**TRY IT:** Every line of the entries below that mentions "best" is to be copied out.

**RECORDS FOR PROCESSING:**
| Cl adsorbed on clean Pt(111), coverage 11.2 nm⁻² | 0.80 nm² cell | r2SCAN+rVV10 | a rebuilt layer, which a real surface needn't reach; r2SCAN+rVV10's magnetism here may be an artefact | mean Bader charge before the modification (surface Pt bonded to 1 Cl of the added atoms) -0.05 e; mean Bader charge after the modification (surface Pt bonded to 1 Cl of the added atoms) 0.16 e; mean length of the intact back bonds to Pt before the modification (surface Pt bonded to 1 Cl of the added atoms) 2.783 Å; mean length of the intact back bonds to Pt after the modification (surface Pt bonded to 1 Cl of the added atoms) 2.774 Å |
| reconstructed hydroxylated hexagonal La2O3(0001) (OH-terminated) with 7.5 OH/nm² replaced by Cl | 1.20 nm² cell | r2SCAN+rVV10 | a rebuilt layer, which a real surface needn't reach | mean Bader charge before the modification (surface La bonded to 3 Cl of the added atoms) 2.15 e; mean Bader charge after the modification (surface La bonded to 3 Cl of the added atoms) 2.09 e; mean length of the intact back bonds to O before the modification (surface La bonded to 3 Cl of the added atoms) 2.481 Å; mean length of the intact back bonds to O after the modification (surface La bonded to 3 Cl of the added atoms) 2.522 Å |
| surface of amorphous Al2O3, initially clean, with HCl adsorbed at an areal density of 0.9 nm⁻² | 1.11 nm² cell | r2SCAN+rVV10 | a rebuilt layer, which a real surface needn't reach; one patch of a glass that a learned potential made | mean Bader charge before the modification (surface O bonded to 1 H of the added atoms) -1.68 e; mean Bader charge after the modification (surface O bonded to 1 H of the added atoms) -1.48 e; mean length of the intact back bonds to Al before the modification (surface O bonded to 1 H of the added atoms) 1.719 Å; mean length of the intact back bonds to Al after the modification (surface O bonded to 1 H of the added atoms) 1.856 Å |
| Si0.5Ge0.5(100)-(2×1), with one Cl on each dimer atom, after replacing 1.6 Cl per nm² by F | 1.23 nm² cell | r2SCAN+rVV10 | one random arrangement of the alloy | mean Bader charge before the modification (surface Si bonded to 1 F of the added atoms) 0.89 e; mean Bader charge after the modification (surface Si bonded to 1 F of the added atoms) 1.04 e; mean length of the intact back bonds to Ge, Si before the modification (surface Si bonded to 1 F of the added atoms) 2.395 Å; mean length of the intact back bonds to Ge, Si after the modification (surface Si bonded to 1 F of the added atoms) 2.394 Å |
| hydroxylated bixbyite In2O3(111), with 3.4 bridging OH per nm², after adsorbing 0.6 HCl per nm² | 1.78 nm² cell | r2SCAN+rVV10 | a rebuilt layer, which a real surface needn't reach | mean Bader charge before the modification (surface O bonded to 1 H of the added atoms) -1.25 e; mean Bader charge after the modification (surface O bonded to 1 H of the added atoms) -1.23 e |
| initially clean Si(100)-p(2×2) with buckled dimers after adsorption of 1.7 Cl atoms per nm² | 1.18 nm² cell | r2SCAN+rVV10 | - | mean Bader charge before the modification (surface Si bonded to 1 Cl of the added atoms) -0.01 e; mean Bader charge after the modification (surface Si bonded to 1 Cl of the added atoms) 0.70 e; mean length of the intact back bonds to Si before the modification (surface Si bonded to 1 Cl of the added atoms) 2.352 Å; mean length of the intact back bonds to Si after the modification (surface Si bonded to 1 Cl of the added atoms) 2.377 Å |
| hydroxylated rutile SnO2(110), with 4.7 terminal OH and 4.7 bridging OH per nm², after adsorbing 4.7 HF per nm² | 1.29 nm² cell | r2SCAN+rVV10 | sensitive to the slab's thickness | mean Bader charge before the modification (surface O bonded to 1 H of the added atoms) -1.24 e; mean Bader charge after the modification (surface O bonded to 1 H of the added atoms) -1.23 e |
| MoS2 monolayer with an F adatom density of 2.9 nm⁻² | 1.40 nm² cell | r2SCAN+rVV10 | a rebuilt layer, which a real surface needn't reach; its electronic state is in doubt | mean Bader charge before the modification (surface Mo bonded to 1 F of the added atoms) 1.33 e; mean Bader charge after the modification (surface Mo bonded to 1 F of the added atoms) 1.51 e; mean length of the intact back bonds to S before the modification (surface Mo bonded to 1 F of the added atoms) 2.403 Å; mean length of the intact back bonds to S after the modification (surface Mo bonded to 1 F of the added atoms) 2.387 Å |
| reconstructed clean β-Ga2O3(010) surface after adsorption of 0.7 HCl molecules per nm² | 1.37 nm² cell | r2SCAN+rVV10 | a rebuilt layer, which a real surface needn't reach | mean Bader charge before the modification (surface O bonded to 1 H of the added atoms) -1.32 e; mean Bader charge after the modification (surface O bonded to 1 H of the added atoms) -1.32 e; mean length of the intact back bonds to Ga before the modification (surface O bonded to 1 H of the added atoms) 1.848 Å; mean length of the intact back bonds to Ga after the modification (surface O bonded to 1 H of the added atoms) 1.874 Å |
crystal & space group & case & theory & AMSET input high-frequency relative permittivity \\
\hline
AgAsBa$_2$Te & P6$_3$/mmc, No. 194 & temperature: 300, bands: hse06, carriers: holes, doping: 19 & perturbation theory (r2SCAN) & 8.9 \\
STe$_8$ & C2, No. 5 & temperature: 600, bands: hse06, carriers: holes, doping: 19 & perturbation theory (r2SCAN) & 19.6 \\
AuCu$_3$O$_2$ & R$\bar{3}$m, No. 166 & temperature: 900, bands: hse06, carriers: electrons, doping: 19 & perturbation theory (r2SCAN+U) & 7.5 \\
CsSnSb & P63mc & temperature: 600, bands: hse06, carriers: holes, doping: 19 & perturbation theory (r2SCAN) & 9.9 \\
SbSn$_2$Te$_2$ & R3m, No. 160 & temperature: 300, bands: hse06, carriers: electrons, doping: 19 & perturbation theory (r2SCAN) & 39.8 \\
AsCd & Pbca, No. 61 & temperature: 900, bands: hse06, carriers: electrons, doping: 19 & perturbation theory (r2SCAN) & 17.5 \\
AgAlHg$_2$Te$_4$ & I$\bar{4}$2m, No. 121 & temperature: 600, bands: hse06, carriers: holes, doping: 19 & perturbation theory (r2SCAN) & 10.5 \\
CsNbSe$_6$W$_2$ & P$\bar{6}$2m, No. 189 & temperature: 600, bands: hse06, carriers: electrons, doping: 19 & perturbation theory (r2SCAN) & 8.6 \\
Simulation summary

| compound | symmetry | case | theory | remark | result | measured |
|---|---|---|---|---|---|---|
| BeHgO2 | P21 | - | r2SCAN+rVV10 | - | volume 11.8 Å³ per atom | - |
| Mo2CrBe3N6 | Cm | - | DFT-r2SCAN | - | energy of formation -0.85 eV per atom | - |
| Tc2Bi2O7 | Ima2 | - | DFT-HSE06 | - | calculated band gap 2.26 eV | - |
| Mo2WMgSe6 | Imm2 | - | r2SCAN+rVV10 | the magnetic order is undecided | largest atomic moment 0.39 μB; magnetisation 0.06 T; lead of parallel spins over the best other order 1 meV per magnetic atom | - |
| epsilon1-Cu3Ge | - | NM calculation | r2SCAN+rVV10 | - | energy of formation 0.00 eV per atom | - |
| Ag3ScZrTe5 | P21/m | - | r2SCAN+rVV10 | - | volume 26.6 Å³ per atom | - |
| Ni3BiN | P4/nmm | - | r2SCAN+rVV10 | - | energy of formation -0.01 eV per atom | - |
| InZn3Cu3 | P21/m | - | DFT-r2SCAN | - | density 8.21 g/cm³; energy above competing phases 24 meV/atom; cohesive energy 2.73 eV/atom; states at Fermi level 0.25 per eV per atom | - |
| (10-11)-oriented Co4Fe3 surface | R3 | - | DFT-r2SCAN | - | surface energy 2.63 J/m² | - |
| Bi2WO7 | Pc | - | r2SCAN+rVV10 | - | density 8.94 g/cm³; energy above competing phases 117 meV/atom; cohesive energy 4.94 eV/atom | - |
| GeV2S5 | R-3m | - | r2SCAN+rVV10 | - | energy of formation -0.79 eV per atom | - |
| RuMnBaNaO6 | F-43m | - | DFT-r2SCAN | - | volume 11.5 Å³ per atom | - |
| Al2Sr2O5 | Ima2 | - | DFT-r2SCAN | - | density 4.59 g/cm³; energy above competing phases 52 meV/atom; cohesive energy 5.99 eV/atom | - |
| rutile-type ZrO2 | P42/mnm | - | DFT-r2SCAN | - | volume 12.9 Å³ per atom | ZrO2 (P21/c): volume = 11.70 Å³/atom (diffraction) |
| (010)-oriented pyroxene-type GaBiO3 surface | - | - | DFT-r2SCAN | may be polar | surface energy 1.99 J/m² | - |
| CoAgCaF6 | P21/c | - | r2SCAN+U | - | energy of formation -2.64 eV per atom | - |
| Cr3Ti3GeSiSb | P-6 | - | DFT-r2SCAN | - | energy of formation -0.43 eV per atom | - |
| ordered CuSe0.2S0.8 | P-1 | - | r2SCAN+rVV10 | - | density 5.08 g/cm³; energy above competing phases 6 meV/atom; cohesive energy 3.83 eV/atom; states at Fermi level 0.55 per eV per atom | - |
| Y2SbTeCl | R3m | - | DFT-HSE06 | - | calculated band gap 1.03 eV | - |
| anatase HfO2 | I41/amd | no spin | DFT-r2SCAN | - | energy of formation -3.77 eV per atom | HfO2 (monoclinic, P21/c): formation enthalpy = -1144.7 kJ/mol (298 K) |
| PtSc4Si4 | C2/m | - | the RPA on formation and cohesion (on r2SCAN's orbitals) | - | formation energy by the RPA -0.91 eV per atom; cohesive energy by the RPA 5.27 eV per atom | - |
| HP-Bi2O3 | P31c | - | DFT-r2SCAN | - | bulk modulus 42 GPa | bulk modulus = 32.8 GPa (equation of state from high-pressure diffraction) |
| Ni2P2O7 | P-31m | - | r2SCAN+U | - | lead of parallel spins over the best other order -7.5 meV per magnetic atom | - |
| MnCoP2 | Pmn21 | - | DFT-r2SCAN | - | density 6.26 g/cm³; energy above competing phases 69 meV/atom; cohesive energy 4.20 eV/atom; states at Fermi level 0.62 per eV per atom | - |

{"compound": "V15Al", "space_group": "Pm-3m", "method": "r2SCAN+rVV10", "near-Fermi-level density of states (DOS, window half-width ≈ 0.4 eV) [states/eV per atom]": 1.375}
{"compound": "Li2BrI", "space_group": "Cm", "system": "(010) surface, 6.5 Å film", "method": "DFT-PBEsol", "ionisation energy [eV]": 6.51}
{"compound": "Ta2NbW3Mo6", "space_group": "Immm", "system": "(001)-oriented surface, 13.4 Å thick layer", "method": "HSEsol", "work function [eV]": 4.72}
{"compound": "LaNiO2", "space_group": "P4/mmm", "system": "Ag substituting for Ni, 1 in 8", "method": "DFT-r2SCAN", "substitutional energy [eV]": 1.53}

**ANSWER TO THIS PROBLEM:**
| Mo2WMgSe6 | Imm2 | - | r2SCAN+rVV10 | the magnetic order is undecided | largest atomic moment 0.39 μB; magnetisation 0.06 T; lead of parallel spins over the best other order 1 meV per magnetic atom | - |
| Ni2P2O7 | P-31m | - | r2SCAN+U | - | lead of parallel spins over the best other order -7.5 meV per magnetic atom | - |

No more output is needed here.